There's no weight on the outer underinflated tire.
Grizzly,
Can you have the person running this configuration use an IR temp gage and post to us the tire temp difference between the under and normally inflated tires? That, and a wear indication gage, would be the only way to tell if this can be done over time ... at $150 per tire, I'm not sure the fuel saving would be worth it if a tire failed due to overheating.
Have you ever had a tire go flat on one of the dual's? How many days until you discovered that you had a flat tire? It's happen to me at least twice and many days went by before I discovered the flat. The last time was two years ago on our last leg home from Alaska. I checked all the tires that morning, as I do every morning while towing. We had the Lance camper on the truck. While at home I discovered the flat a few days later. No telling how many miles I drove the truck with one flat dually. Nothing happened to the tire, I had it fixed and all is still well. Now, I have a IR Fluke and I check all the tires every time we stop.
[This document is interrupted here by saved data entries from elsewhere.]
Calculated properties

[r²SCAN] trigonal NaHf₃SnB₅ (sodium hafnium tin boride) (space group P3̄m1): mean atomic volume = 13.4 Å³/atom
[r²SCAN] rhombohedral RuRh₂ intermetallic (space group R3̄m): mean atomic volume = 13.7 Å³/atom
[r²SCAN+rVV10] Li4Zn2GaSbS8 (space group P1): mean atomic volume = 20.6 Å³/atom
[HSE06] zinc-blende BN: mean atomic volume = 5.8 Å³/atom [experimental value: volume = 5.91 Å³/atom (diffraction)]
[r²SCAN] rhombohedral Nb₂W₄Ni₆P₁₁S₂ (space group R3m), spin-restricted: mean atomic volume = 14.2 Å³/atom
[r²SCAN] Ca3Nb4O14 (space group R-3m): mean atomic volume = 13.6 Å³/atom
[r²SCAN] NaBa2Ca2B3N6 (space group C2/m): mean atomic volume = 15.5 Å³/atom
[r²SCAN] Ba2CdAs2 (space group Pmmn): mean atomic volume = 32.9 Å³/atom [experimental value: Ba2CdAs2 (Cmc21): volume = 32.18 Å³/atom (150 K, diffraction)]
[HSE06] tetragonal CdZn₁₉Sn₂₀N₄₀ (cadmium zinc tin nitride) (space group P4̄): mean atomic volume = 13.5 Å³/atom
[HSE06] orthorhombic La₃VO₆ (lanthanum vanadium oxide) (space group Cmc2₁): mean atomic volume = 15.9 Å³/atom
[r²SCAN+rVV10] TlLaSe2 (space group R-3m): mean atomic volume = 31.7 Å³/atom
[r²SCANh] triclinic IrTa₇Nb₇ReO₄₀ (space group P1): mean atomic volume = 17.7 Å³/atom
[r²SCAN+U] triclinic Y₃CuO₆ (yttrium copper oxide) (space group P1̄): mean atomic volume = 12.9 Å³/atom
[r²SCAN+U+rVV10] triclinic Na₇Fe₉O₁₈ (sodium iron oxide) (space group P1̄): mean atomic volume = 11.0 Å³/atom
[r²SCAN+rVV10] triclinic CuInMo₃I₈ (copper indium molybdenum iodide) (space group P1̄): mean atomic volume = 32.9 Å³/atom
[r²SCAN+rVV10] tetragonal Nb₄InBi intermetallic (space group P4mm): mean atomic volume = 21.1 Å³/atom
[r²SCAN+U] triclinic Cs₆InGaNb₈W₈O₄₈ (space group P1), spin-restricted: mean atomic volume = 15.8 Å³/atom
[r²SCAN+rVV10] monoclinic In₃SbAsP (space group Cm): mean atomic volume = 29.2 Å³/atom
[r²SCAN] monoclinic Na₃CuAg₂As₂ (sodium copper silver arsenide) (space group C2/m): mean atomic volume = 21.7 Å³/atom
[r²SCAN] orthorhombic CaCoB₂ (calcium cobalt boride) (space group Pnma): mean atomic volume = 11.5 Å³/atom
[r²SCAN] trigonal HfTaNbC₃ (hafnium tantalum niobium carbide) (space group P3m1): mean atomic volume = 11.6 Å³/atom
[r²SCAN] Pb2HfO6 (space group P2/c): mean atomic volume = 13.2 Å³/atom
[r²SCAN0] monoclinic MgTaNbO₆ (magnesium tantalum niobium oxide) (space group Cm): mean atomic volume = 11.2 Å³/atom
[r²SCAN] monoclinic Sc₂TiN₃ (scandium titanium nitride) (space group C2/m): mean atomic volume = 10.6 Å³/atom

{"compound": "As8Bi3Ni9", "space_group": "R-3m, rhombohedral", "method": "r2SCAN meta-GGA", "density [g/cm³]": 8.83, "energy above competing phases [meV/atom]": 44, "cohesive energy [eV/atom]": 3.80, "states at Fermi level [per eV per atom]": 0.49}
{"compound": "SiO2: α-quartz with 1 Ge and 3 O added, and 1 Si removed, structure 4f8055", "method": "Our DFT code (PBEsol)", "energy from the start [eV]": -0.16}
{"compound": "Si: silicon with 2 Sb added and 1 Si removed, in charge state +1, structure 110f7d", "method": "r2SCAN meta-GGA", "energy from the start [eV]": 0.07}
{"compound": "AgHPd", "space_group": "P4/mmm, tetragonal", "method": "r2SCAN meta-GGA", "net magnetic moment [μB per atom]": 0.00}
{"compound": "−1% strained HO-Si-CH2-Si-H dimer structure", "method": "DFT (PBE)", "strain and crowding energy [eV per dimer]": 0.13, "ionisation energy [eV]": 4.79}
{"compound": "Ba5O10Ta2", "space_group": "C2/m, monoclinic", "method": "r2SCAN meta-GGA", "volume [Å³ per atom]": 18.5}
{"compound": "Be", "space_group": "P63/mmc", "system": "(10-11) surface", "method": "r2SCAN meta-GGA", "work function [eV]": 5.08, "measured": "Be (P63/mmc): work function 5.08 eV"}
{"compound": "Cl2Pb2S", "space_group": "P-3m1, trigonal", "method": "r²SCAN+rVV10", "net magnetic moment [μB per atom]": 0.00}
{"compound": "Ba3F2Se2", "space_group": "I2_13, cubic", "method": "r²SCAN+rVV10", "net magnetic moment [μB per atom]": 0.00}
{"compound": "KNaO", "space_group": "P4/nmm, tetragonal", "system": "ion: Na, by: vacancy", "method": "the learned potential PET-MAD (on structures that it relaxed and DFT didn't)", "migration barrier for Na by vacancies, by a learned potential [eV]": 0.40, "migration barrier for Na by vacancies in all three directions, by a learned potential [eV]": 2.12}
{"compound": "BW3(131) slab", "space_group": "Cmcm, orthorhombic", "method": "r2SCAN meta-GGA", "surface energy [J/m²]": 3.38}
{"compound": "CN|Si5|Br at +2% strain with 20×10¹² electrons per cm²", "method": "VASP (PBE, rigid bands)", "gate voltage [V]": -1.76, "capacitance-equivalent thickness [nm]": 1.85}
{"compound": "CsAc2Te3", "space_group": "P-3m1", "system": "(0001) surface, another cut", "method": "r2SCAN meta-GGA", "surface energy [J/m²]": 0.46}
{"compound": "defect chalcopyrite CdGa2Se4", "method": "HSE06+D3", "calculated least direct gap [eV]": 2.50, "density [g/cm³]": 5.45, "energy above competing phases [meV/atom]": -17, "measured": "smallest direct gap 2.43 eV (optical absorption), density 5.32 g/cm³ (defect chalcopyrite)"}
{"compound": "CuAu-ordered GaAs0.5P0.5", "method": "r²SCAN+rVV10", "formation energy [eV per atom]": -0.47}
{"compound": "Ti5Al2C4", "space_group": "R-3m", "method": "r2SCAN meta-GGA", "formation energy [eV per atom]": -0.80}
{"compound": "AsCsRh2Sb", "space_group": "I4mm, tetragonal", "method": "DFT (PBE)", "net magnetic moment [μB per atom]": 0.00}
{"compound": "RaBa3O4", "space_group": "Pm-3m", "method": "r2SCAN meta-GGA", "net magnetic moment [μB per atom]": 0.00}
{"compound": "Al2Au2Ba3", "space_group": "Immm, orthorhombic", "method": "r2SCAN meta-GGA", "formation energy [eV per atom]": -0.53}
{"compound": "Cl–Si(O)–Si–Br dimer configuration at strain ε = −0.45%", "method": "VASP (PBE, initial state)", "Si 2p shift of the right atom [eV]": 0.48}
{"compound": "GaAs with 50% GaSb, doped with 10^20.3 cm⁻³ Cd, grown at 500 °C with anion share 0.8", "method": "Our DFT code (r²SCAN)", "log10 of the holes per cm³": 20.30, "log10 of the solubility per cm³": 19.71, "supersaturation [eV]": 0.251}
{"compound": "1T-Cl2V", "method": "r²SCAN+rVV10", "net magnetic moment [μB per atom]": 0.00}
{"compound": "KH3F4", "space_group": "R3", "method": "r2SCAN meta-GGA", "net magnetic moment [μB per atom]": 0.00}
{"compound": "AuI4KO12", "space_group": "P-1, triclinic", "method": "r2SCAN meta-GGA", "net magnetic moment [μB per atom]": 0.00}
{"compound": "C3CaK4N6", "space_group": "Im-3m, cubic", "method": "r²SCAN+U ΔSCF, scaled to measurement", "energy of Eu²⁺'s lowest 4f-5d absorption [eV]": 2.83, "energy of Eu²⁺'s 5d-4f emission [eV]": 2.56}
{"compound": "AgTe", "space_group": "Fm-3m", "system": "(100) surface", "method": "r2SCAN meta-GGA", "surface energy [J/m²]": 0.27}
{"compound": "AsBi", "space_group": "R3m, rhombohedral", "method": "r²SCAN+rVV10", "volume [Å³ per atom]": 27.8}
{"compound": "O6SbScSr2", "space_group": "C2/m, monoclinic", "method": "PBEsol, of the electrons alone", "refractive index": 2.070, "birefringence": 0.016}
{"compound": "perovskite BaS3Zr", "space_group": "Pnma, orthorhombic", "method": "the study of doping limits (r²SCAN+rVV10, against HSE06's band edges)", "p-type doping limit above the valence-band top [eV]": 0.36, "n-type doping limit below the conduction-band bottom [eV]": -0.98}
{"compound": "ilmenite NaSbO3", "space_group": "R-3", "system": "face: (0 0 1)", "method": "r2SCAN meta-GGA", "share of the equilibrium shape on {001} [%]": 46}
{"compound": "SiGe grown at 750 °C with 37% Ge and Ga doping of 10^19.4 cm⁻³", "method": "Our DFT code (r²SCAN)", "remark": "in holes, at the solubility limit", "log10 of the doping limit per cm³": 20.39}
{"compound": "CuGaO2 doped to 10^18.5 cm⁻³ with zinc and prepared at a growth temperature of 900 °C, a copper share of 1 and an anion share of 1", "method": "VASP (PBEsol with hybrid band edges)", "log10 of the compensating charge per cm³": 19.77}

I may try your suggestion with no load on the truck.
When calculating the air pressure required on mine when unloaded after weighing at the scale I should be running around 25PSI and refuse to run less than 30 and that is what I have in them, even wear. 30 lbs minus 20 means my outside is basically flat I don't flat I don't think so.
Never had a dually flat, but had one tire low --- all the other 3 ran 90-95 deg and the low one ran 130 deg. This was towing a trailer with 900 lb tounge wt and 800 lbs in the bed... .
Not sure what temp drives tire degradation --- I use the IR all the time for truck/trailer tires and trailer bearings. Invaluable tool.